Exposing Data to DataONE

This assumes you have at least one permanent, immutable data set you would like to expose via the DataONE member node catalog system, and that you have the requisite resources (e.g., expertise, time, hardware)  to manage the data. If you answer YES to all these questions, you may be ready to become a DataONE member node. Otherwise, consider handing the data off to a recognized scientific data repository.
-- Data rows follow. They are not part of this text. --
First-principles data

Ti3NO2 [P-3m1]
functional: r²SCAN
average DOS within approximately ±0.2 eV of the Fermi level: 0.532 states/eV per atom

CaSnS2 [Fd-3m]
functional: r²SCANh
remark: doubtful: it includes the strain energy of another functional's geometry
energy per atom referenced to the P4/mmm atomic arrangement: 42.14 meV atom⁻¹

| formula | space group | case | method | remark | result | observed |
|---|---|---|---|---|---|---|
| Hf2WMoSi8 | Cmm2 | - | SCAN | - | E$_{form}$ -0.29 eV/atom | - |
| trigonal MgCd$_{5}$Se$_{3}$Te$_{3}$ | No. 156 | - | optB86b-vdW | - | E$_{form}$ -0.55 eV/atom | - |
| orthorhombic La$_{2}$Ti$_{2}$O$_{7}$ | No. 36 | - | PET-MAD-S 1.6 (machine-learned potential) | - | V/N 12.6 Å3/atom | La2Ti2O7 (P21): volume 12.65 Å³/atom (diffraction) |
| rhombohedral Sc$_{2}$PbHfO$_{6}$ | No. 148 | at a pressure of 3 GPa | r2SCAN+SOC | - | V/N 14.0 Å3/atom | - |
| rhombohedral ScIn$_{2}$AlO$_{6}$ | No. 146 | - | PBEsol | - | bulk modulus K 184 GPa | - |
| orthorhombic SnPbSi$_{2}$Ge$_{4}$ | No. 42 | -3% (001) biaxial strain | PBEsol | - | computed E$_{g}$ 0.00 eV | - |
| monoclinic SnPbGe$_{2}$Si$_{16}$ | No. 6 | +4.5% biaxial strain parallel to (001), zero out-of-plane strain | PBE | - | average nearest-neighbor distance 2.432 Å; shortest Ge–neighbor distance in the first coordination shell 2.458 Å; maximum distance from Ge to its first-shell neighbors 2.521 Å | - |
| hexagonal WReTe$_{4}$ | No. 187 | - | rev-vdW-DF2 | - | elastic tensor component C$_{33}$ 46.84 GPa; elastic tensor component C$_{44}$ 20.93 GPa; VRH Poisson's ratio 0.260 | - |
| La2NiO4 | Fmmm | - | HSEsol | - | computed E$_{g}$ 2.49 eV | La2NiO4 (K2NiF4 type): band gap 4.0 eV (stoichiometric, insulating) |
| hexagonal HfB$_{2}$ | - | +2.4% biaxial strain parallel to (0001), zero out-of-plane strain | PW91 | - | electronic DOS in a window of about ±0.2 eV centered on the Fermi energy 0.112 states/eV per atom; total energy per atom referenced to zero strain 21.46 meV atom⁻¹; ⟨σ$_{∥}$⟩ (tension positive) 14.33 GPa | - |
| cubic TaGe | No. 216 | - | PBE | doubtful: the cell is unstable against strain in DFT | elastic tensor component C$_{11}$ 96.40 GPa; elastic tensor component C$_{12}$ 83.17 GPa; elastic tensor component C$_{44}$ -11.70 GPa | - |
| BaMn2As2 | I4/mmm | -0.5% biaxial strain in the (001) plane | LDA | - | computed E$_{g}$ 0.00 eV | unstrained BaMn2As2 (I4/mmm): band gap 0.86 eV (single crystal, infrared transmission) |
| trigonal AuBiS$_{2}$ | No. 156 | at the lattice parameters of AuInS$_{2}$ | r2SCAN | - | electronic DOS in a window of about ±0.2 eV centered on the Fermi energy 0.246 states/eV per atom; mean magnitude of the group velocity on the Fermi surface 4.798 10⁵ m/s | - |
| orthorhombic Pb$_{2}$SnSe$_{3}$ | No. 47 | at a pressure of 3 GPa | PBEsol | - | V/N 23.7 Å3/atom | - |
| orthorhombic TaVN$_{2}$ | No. 25 | uniaxial [100] strain of -3% | revPBE | - | V/N 9.8 Å3/atom | - |
| MgSnN2 | R3m | - | PW91 | - | elastic tensor component C$_{44}$ 42.40 GPa | - |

  • Do you have the expertise in-house to implement the DataONE API at the desired tier of service?
  • Do you have the capability to use and administer an event logger (e.g., Log4J)
  • DataONE accepts earth science data. Can your data be situated within the earth science domain?
  • Are you using persistent, globally unique identifiers for data objects (e.g., DOIs, or handles using a handle server)?
  • Do metadata documents exist alongside the data objects?
  • DataONE requires Resource Maps that describe the relationship between a metadata object and the data object(s) to which it refers. Do you have a Resource Map?
  • Is the data ready for publication?
    • Have you determined how best to assemble the data files into a discrete package(s) for easier search and retrieval? For example, is your data best organized by topic, time, location, or some other theme? If for example, by time, have you decided on how to slice and dice it by temporal units?
    • Are you using a consistent naming scheme?
    • Do you have the requisite permissions to share the data? Consider confidentiality and privacy agreements, data use agreements, regulatory requirements (e.g., HIPAA, FISMA, Institutional Review Board, etc.)
    • Is the data in a non-proprietary format (e.g., text, NetCDF, comma-delimited file)?
    • Have you included descriptions and contextual documentation that can explain what your data mean, how they were collected, the methods used to create them, and terminologies and variable names used?
    • Have you selected an interoperable metadata scheme (e.g., Dublin Core) to describe your data? Have you described the data in adherence to the scheme’s standards?
    • Have you prepared any other documentation needed for sharing the data (e.g., data dictionary)
  • Are you regularly backing up the data to guard against loss from technical failures (e.g., disk failure, data corruption) or disasters (e.g., fire or flooding of a data center)?
  • If you are using iRODS, do have the expertise in-house to write/edit iRODS rules?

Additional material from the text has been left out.